Description: "Less than" implies not converse "less than or equal to". (Contributed by NM, 18-Oct-2011)

Ref Expression
Hypotheses pleval2.b 
|- B = ( Base ` K )
pleval2.l 
|- .<_ = ( le ` K )
pleval2.s 
|- .< = ( lt ` K )
Assertion pltnle 
|- ( ( ( K e. Poset /\ X e. B /\ Y e. B ) /\ X .< Y ) -> -. Y .<_ X )

Proof

Step Hyp Ref Expression
1 pleval2.b 
 |-  B = ( Base ` K )
2 pleval2.l 
 |-  .<_ = ( le ` K )
3 pleval2.s 
 |-  .< = ( lt ` K )
4 2 3 pltval 
 |-  ( ( K e.
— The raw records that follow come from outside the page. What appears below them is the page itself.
Calculated properties

Within HSE06 hybrid DFT, Bi2Sr2Ba2O (I4/mmm, No. 139) is found to have a theoretical least direct gap of 0.97 eV, a theoretical band gap with spin-orbit coupling of 0.37 eV and a theoretical least direct gap with spin-orbit coupling of 0.37 eV.
C6H24F2N12O10P2 (P1, No. 1) was studied in HSE06 hybrid DFT, where its theoretical least direct gap equals 6.34 eV and its theoretical band gap with spin-orbit coupling equals 6.30 eV.
MgAl2Se4 (I-4) was studied in HSE06 hybrid DFT, where its theoretical least direct gap equals 3.78 eV, its theoretical band gap with spin-orbit coupling equals 3.65 eV and its theoretical least direct gap with spin-orbit coupling equals 3.65 eV.
Within r2SCAN meta-GGA, BiNa7O6 (C2/m, No. 12) is found to have a theoretical least direct gap of 1.80 eV and a theoretical band gap with spin-orbit coupling of 1.78 eV.
Within HSE06 hybrid DFT, In2AgNaS4 (I-4, No. 82) is found to have a theoretical least direct gap of 2.22 eV and a theoretical band gap with spin-orbit coupling of 2.22 eV.
TiLiCsCl6 (P312, No. 149) was studied in HSE06 hybrid DFT, where its theoretical least direct gap equals 3.69 eV and its theoretical band gap with spin-orbit coupling equals 3.66 eV.
CrCaP2O7 (P-1, No. 2) was studied in HSE06 hybrid DFT, where its theoretical least direct gap equals 4.67 eV.
Within GW (G0W0 from r2SCAN), TiCaGeO5 (C2/c, No. 15) is found to have a theoretical least direct gap of 5.06 eV, a quasiparticle weight at valence top of 0.74, a quasiparticle weight at conduction bottom of 0.75, a theoretical band gap with spin-orbit coupling of 5.01 eV and a theoretical least direct gap with spin-orbit coupling of 5.06 eV.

Poset /\ X e. B /\ Y e. B ) -> ( X .< Y <-> ( X .<_ Y /\ X =/= Y ) ) )
5 1 2 posasymb 
 |-  ( ( K e. Poset /\ X e. B /\ Y e. B ) -> ( ( X .<_ Y /\ Y .<_ X ) <-> X = Y ) )
6 5 biimpd 
 |-  ( ( K e. Poset /\ X e. B /\ Y e. B ) -> ( ( X .<_ Y /\ Y .<_ X ) -> X = Y ) )
7 6 expdimp 
 |-  ( ( ( K e. Poset /\ X e. B /\ Y e. B ) /\ X .<_ Y ) -> ( Y .<_ X -> X = Y ) )
8 7 necon3ad 
 |-  ( ( ( K e. Poset /\ X e. B /\ Y e. B ) /\ X .<_ Y ) -> ( X =/= Y -> -. Y .<_ X ) )
9 8 expimpd 
 |-  ( ( K e. Poset /\ X e. B /\ Y e. B ) -> ( ( X .<_ Y /\ X =/= Y ) -> -. Y .<_ X ) )
10 4 9 sylbid 
 |-  ( ( K e. Poset /\ X e. B /\ Y e. B ) -> ( X .< Y -> -. Y .<_ X ) )
11 10 imp 
 |-  ( ( ( K e. Poset /\ X e. B /\ Y e. B ) /\ X .< Y ) -> -. Y .<_ X )